Passage shown:
Xenopsd

From Xen
Revision as of 17:09, 20 January 2015 by Dave.scott (talk | contribs) (Note that Xenopsd has been implemented and documented)
(diff) ← Older revision | Latest revision (diff) | Newer revision → (diff)

Note: Xenopsd has been implemented and is documented here: http://xapi-project.github.io/xenopsd/architecture.html

The xenops daemon

This is an attempt to improve the architecture of the XCP toolstack by splitting *domain management* into a separate service, known as the *xenops daemon*. This should have the following advantages:

  1. it helps untangle the domain management code from the rest of xapi (which will focus on multi-host resource pool management)
  2. it forces us to be explicit about the interface xapi needs, making the future libxl port more predictable and likely to succeed
  3. it forces us to be explicit about the interface xenopsd needs, preventing (for example) the accidental insertion of a expensive RPC to a remote host through an internal xapi interface in a hot codepath. This is currently a very easy mistake to make and a better architecture would make it harder.

Building from source

The current development build instructions are Building Xenopsd

Design principles

  1. xenopsd should ignore domains that it is not managing. This will allow (eg) domains started with 'xl' to safely co-exist
    1. xenopsd could therefore be told to manage one VM, like 'xenvm' (part of XCI)
    2. xenopsd could therefore be told to manage lots of VMs, like 'xapi' currently does
  2. xenopsd should be capable of servicing all guest requests without making remote RPCs. This will allow (eg) VMs to reboot in an XCP resource pool even when the master is offline.
  3. xenopsd should not require xapi to be running (although it will require a storage service to be available in order to attach new disks)
  4. xenopsd should have a "simulator" backend as well as a real "xen" backend to allow us to replace the current "XIU" simulation system which doesn't support all operations (e.g. VM migrate)
  5. xenopsd should have a simulator-based test suite to allow us to test the component at build time.
  6. xenopsd should support a level-triggered (rather than edge-triggered) event system, to allow clients (ie 'xapi') to resynchronise as quickly as possible. It will be assumed that clients always want to 'diff' their current state against the 'tip' state and that they don't care about the exact sequence of historical changes (those are left for the audit log).

Exercise:
Which three advantages does the Xenopsd page list for splitting domain management into a separate service?

The data:
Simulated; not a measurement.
{"formula": "Hf2TaNi", "space_group": "P4/mmm", "property": "electric field gradients and quadrupole couplings", "method": {"name": "r²SCAN", "program": "our DFT code", "known_error": "In our tests on 74 crystals, 83 quadrupole couplings of various elements lay typically 10% from the measured ones, and within 25% four times in five, though small ones can be far off."}, "notes": ["The gradients are for atoms at rest. Vzz is the tensor's principal value of largest size. A coupling is the size of eQVzz/h, for the isotope's tabulated quadrupole moment Q (Stone, IAEA, INDC(NDS)-0833, 2021).", "Spin–orbit coupling is left out, which can move the gradients at and beside Hf and Ta. In our tests it moved some heavy elements' by next to nothing, and Bi's in Bi₂Se₃ by over half.", "The gradient at Ni is less sure than the known error says. In our repeats of gradients over 0.3 × 10²¹ V/m² that passed our other checks, our DFT code's and VASP's sizes differed by over a quarter at 17 of 48 sites of Ni and 12 of 44 of Ir, against 4% of all others."], "caution": "Some of these results are doubtful; see the notes after them.", "values": {"sites": {"Hf": {"Vzz_1e21_V_per_m2": -3.73, "asymmetry": 0.0, "Vzz_axis": "along c", "isotope": "177Hf", "quadrupole_coupling_size_MHz": 304, "highest_NQR_line_MHz": 65.2}, "Ta": {"Vzz_1e21_V_per_m2": -1.81, "asymmetry": 0.0, "isotope": "181Ta", "quadrupole_coupling_size_MHz": 139, "highest_NQR_line_MHz": 29.8}, "Ni": {"Vzz_1e21_V_per_m2": -2.04, "asymmetry": 0.0, "isotope": "61Ni", "quadrupole_coupling_size_MHz": 7.98, "highest_NQR_line_MHz": 3.99}}}, "structure": {"cell": {"a": 3.081, "c": 7.547}, "sites": [["Hf", "2g", 0, 0, 0.2792], ["Ta", "1c", 0.5, 0.5, 0], ["Ni", "1d", 0.5, 0.5, 0.5]], "relaxed_in": "r²SCAN", "starting_structure": "a calculated one from the Alexandria database"}, "ground_state": {"method": "r²SCAN", "program": "our DFT code", "energy_above_hull_meV_per_atom": 94, "magnetic_order": "none"}, "notes_on_the_results": {"notes": ["At Ta and Ni, a coarser mesh of k-points may change the gradient by up to a quarter, or by 0.04 × 10²¹ V/m² where it is small."]}, "run_times": {"this_property": ["Our DFT code, r²SCAN single point with electric field gradients (4 atoms, 13,520 k-points): 21 s on 16 vCPUs (AMD EPYC).", "Our DFT code, r²SCAN single point with electric field gradients (4 atoms, 5,408 k-points): 37 s on 4 vCPUs (AMD EPYC).", "Together these used 8.1 vCPU-minutes."]}}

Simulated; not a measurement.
{"formula": "Zr3Fe2Zn3", "space_group": "P-62m", "property": "Bader charges", "method": {"name": "r²SCAN, with Bader's analysis of the density", "program": "our DFT code", "known_error": "In our tests on over 100 crystals, our DFT code's and VASP's mean charges of an element differed by 0.01 e in the median, and by about 0.3 e at most, in perchlorates, where our DFT code's match a calculation with all the electrons."}, "notes": ["A Bader charge is not an oxidation state: in a salt it's usually smaller, and in an alloy it also counts how the atoms share the space.", "Our own script averages the atoms' charges, and gives any maximum of the density on a bond between two like atoms of a non-metal or metalloid to those atoms.", "Electrons between the atoms, as in an electride, count as an atom's unless the density has a maximum there.", "The remaining notes are on the crystal's structure and ground state.", "r²SCAN puts the magnetic metals Cr, Fe and Co too low in energy beside many of their compounds, so one that has been made can seem unstable, most of all where that element is among its competing phases.", "r²SCAN can give a metal moments that are too large, or that the real one lacks, and can choose the wrong order."], "structure": {"cell": {"a": 6.651, "c": 3.57}, "sites": [["Zr", "3f", 0.4058, 0, 0], ["Fe", "2d", "1/3", "2/3", 0.5], ["Zn", "3g", 0.7659, 0, 0.5]], "relaxed_in": "r²SCAN", "starting_structure": "a guess, made by putting other elements into a known structure and scaling its cell"}, "values": {"mean_charges_e": {"Zr": 1.34, "Fe": -1.07, "Zn": -0.63}, "mean_basin_volumes_Å3": {"Zr": 15.3, "Fe": 17.4, "Zn": 18.7}}, "ground_state": {"method": "r²SCAN", "program": "our DFT code", "energy_above_hull_meV_per_atom": 157, "magnetic_order": "ferromagnetic"}, "run_times": {"this_property": ["Our DFT code, r²SCAN single point with Bader charges (8 atoms, 896 k-points, spin-polarised): 1.8 min on 4 vCPUs (AMD EPYC)."]}}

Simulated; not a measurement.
{"formula": "TiNbCP", "space_group": "P6_3mc", "property": "orbital make-up of the electronic states", "method": {"name": "r²SCAN, with Löwdin's projections of the states", "program": "our DFT code", "known_error": "In our tests on 61 crystals, our DFT code and VASP agreed within 0.05 eV on a centre and 1 point on a share nine times in ten, but another choice of orbitals often changes a share by 10 to 60% of itself, and typically moves a centre by 0.1 eV, or by 0.3 for an early metal's d and 0.7 for a metal's p."}, "notes": ["Our DFT code projects the states on free atoms' orbitals, made orthogonal by Löwdin's method, and our own script averages over energy, so counts and shares are approximate.", "A shell's centre is the mean energy of the middle 80% of its filled states, over all its element's atoms, and its marks are the means around their 10% and 90% points. Its count includes its share of the bonds, so a formally empty shell has one too.", "Energies are from the Fermi level, and states are counted down to −17 eV. A shell may have gaps between its marks, so its centre is a mean and needn't be a level. Weight in a distant band can pull a mark far out, and the centre too.", "Densities of states are of both spins, and are converged to about 5%, except beside narrow peaks and in dips. Those at the Fermi level are averaged over about 0.1 eV, so beside a steep edge they take in its tail.", "The rest of the states lies in shells that aren't named, such as most elements' outer s, or in no orbital, as between the atoms. Most metals' empty p shells aren't projected on, so their neighbours' counts and shares take in part of that weight."], "values": {"filled_shells": {"Ti 3d": {"electrons_per_atom": 2.9, "centre_eV": -2.9, "lower_mark_eV": null, "upper_mark_eV": -0.6}, "Nb 4d": {"electrons_per_atom": 4.1, "centre_eV": null, "lower_mark_eV": null, "upper_mark_eV": -0.8}, "C 2p": {"electrons_per_atom": 3.3, "centre_eV": -3.91, "lower_mark_eV": -5.6, "upper_mark_eV": -2.4}, "P 3p": {"electrons_per_atom": 3.7, "centre_eV": -3.74, "lower_mark_eV": -5.9, "upper_mark_eV": -1.4}}, "states_at_the_fermi_level_per_eV_per_atom": 0.2, "mean_states_per_eV_per_atom_in_ranges_from_the_fermi_level": {"−1.5 to 0 eV": 0.38, "−0.3 to 0 eV": 0.18, "0 to 0.3 eV": 0.22, "0 to 1.5 eV": 0.37}, "shares_at_the_fermi_level_percent": {"Nb 4d": 46, "Ti 3d": 41, "P 3p": 6, "C 2p": 4, "the rest": 3}, "states_at_the_fermi_level_per_eV_per_atom_of_its_element": {"Ti 3d": 0.32, "Nb 4d": 0.36, "C 2p": 0.034, "P 3p": 0.048}}, "structure": {"cell": {"a": 3.242, "c": 11.496}, "sites": [["Ti", "2b", "1/3", "2/3", 0], ["Nb", "2b", "1/3", "2/3", 0.2976], ["C", "2a", 0, 0, 0.4043], ["P", "2b", "1/3", "2/3", 0.6476]], "relaxed_in": "r²SCAN", "starting_structure": "a calculated one from the Open Quantum Materials Database"}, "ground_state": {"method": "r²SCAN", "program": "our DFT code", "energy_above_hull_meV_per_atom": 0, "magnetic_order": "none"}, "notes_on_the_results": {"notes": ["Part of Nb 4d lies far down, among the s bands, which pull its lower mark down to −9.0 eV, and can pull its centre too, which comes out at −3.63 eV, so neither is given as a value.", "Part of Ti 3d lies far down, among the s bands, which pull its lower mark down to −7.5 eV, so that isn't given as a value.", "Within 1.5 eV of the Fermi level the density of states, per eV and atom and averaged over about 0.1 eV, is highest (0.66) at −0.75 eV. It stays above half of that from −1.33 to −0.43 eV. Within 1.5 eV of the Fermi level it is lowest (0.16) at −0.10 eV."]}, "run_times": {"this_property": ["Our DFT code, r²SCAN single point with density of states (8 atoms, 507 k-points, 3,174-point k-mesh for the density of states): 39 s on 4 vCPUs (AMD EPYC)."]}}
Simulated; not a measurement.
{"formula": "Ba3LaTa3O12", "space_group": "R3m", "property": "effective masses", "method": {"name": "r²SCAN without spin–orbit coupling or phonons, as the bare bands' conductivity masses, averaged over each edge's carriers at 300 K", "program": "The DFT code and BoltzTraP2 26.3.1", "known_error": "We have no test on bands as narrow as its holes', whose masses depend strongly on the functional, and whose real carriers often hop as small polarons, while in our tests the electrons' masses of 12 semiconductors were 8% off HSE06's."}, "notes": ["A carrier's mass is the harmonic mean over directions.", "The distance to the next band is the least at one k-point, among the states within 0.1 eV of the edge.", "Spin–orbit coupling on its heavy atoms can change the masses markedly.", "Values are capped at 50 mₑ. A heavier mass is only rough, and the interpolation's noise can make it far too light.", "Coordinates of k are in the reciprocal axes of the conventional cell.", "The remaining notes are on the crystal's structure and ground state.", "In a wide-gap oxide of Ti, V, Nb, Ta, Mo or W, the gap in r²SCAN is typically 0 to 15% below the measured edge of absorption, by our tests."], "caution": "Some of these results are doubtful; see the notes after them.", "structure": {"cell": {"a": 5.751, "c": 27.678}, "sites": [["Ba", "3a", 0, 0, 0], ["Ba", "3a", 0, 0, 0.1546], ["Ba", "3a", 0, 0, 0.5776], ["La", "3a", 0, 0, 0.722], ["Ta", "3a", 0, 0, 0.2901], ["Ta", "3a", 0, 0, 0.4434], ["Ta", "3a", 0, 0, 0.8664], ["O", "9b", 0.1662, 0.8338, 0.3241], ["O", "9b", 0.1656, 0.8344, 0.9091], ["O", "9b", 0.1685, 0.8315, 0.078], ["O", "9b", 0.1689, 0.8311, 0.4934]], "relaxed_in": "r²SCAN", "starting_structure": "a calculated one from the Materials Project"}, "values": {"electron_mass_mₑ": 2.2, "electron_masses_by_direction_mₑ": {"in the ab plane": 1.4, "along c": "over 50"}, "electron_density_of_states_mass_mₑ": 5.9, "effective_density_of_conduction_states_at_300_K_per_cm3": 3.6e+20, "conduction_bottom_at": "zone-boundary point k = (0, 0, 1.5)", "distance_to_the_next_conduction_band_eV": 0.0, "hole_mass_mₑ": 4.5, "hole_masses_by_direction_mₑ": {"in the ab plane": 4.2, "along c": 5.0}, "hole_density_of_states_mass_mₑ": 7.0, "effective_density_of_valence_states_at_300_K_per_cm3": 4.7e+20, "valence_top_at": "Γ", "distance_to_the_next_valence_band_eV": 0.0}, "ground_state": {"method": "r²SCAN", "program": "dft", "energy_above_hull_meV_per_atom": 42, "magnetic_order": "none"}, "notes_on_the_results": {"notes": ["Electrons, whose edge lies at the zone-boundary point k = (0, 0, 1.5): 1.45 mₑ in the ab plane and 91 along c, with a harmonic mean of 2.16. Their density-of-states mass, with all bands and valleys, is 5.87 mₑ. Two bands meet at the edge.", "HSE06 puts the conduction bottom at Γ, so the electrons' masses may differ from these.", "With spin–orbit coupling the conduction bottom is at Γ, so the electrons' masses may differ from these."]}, "run_times": {"this_property": ["r²SCAN single point with band energies, 2 runs (19 atoms, 32 k-points): 22 s (bands at 28 k-points) and 23 s (bands at 33 k-points) on 4 vCPUs (AMD EPYC).", "r²SCAN single point with band energies, 4 runs (19 atoms, 32 k-points): from 28 s (bands at 151 k-points) to 46 s (bands at 320 k-points) on 16 vCPUs (AMD EPYC), summing to 2.4 min.", "BoltzTraP2, band interpolation and Boltzmann transport (19 atoms, 12 bands, 446 irreducible k-points): 20 s on 4 vCPUs (Intel Xeon).", "Together these used 42 vCPU-minutes."]}}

Exercise solution:
1. It helps untangle the domain management code from the rest of xapi (which will focus on multi-host resource pool management).
2. It forces us to be explicit about the interface xapi needs, making the future libxl port more predictable and likely to succeed.
3. It forces us to be explicit about the interface xenopsd needs, preventing (for example) the accidental insertion of a expensive RPC to a remote host through an internal xapi interface in a hot codepath. This is currently a very easy mistake to make and a better architecture would make it harder.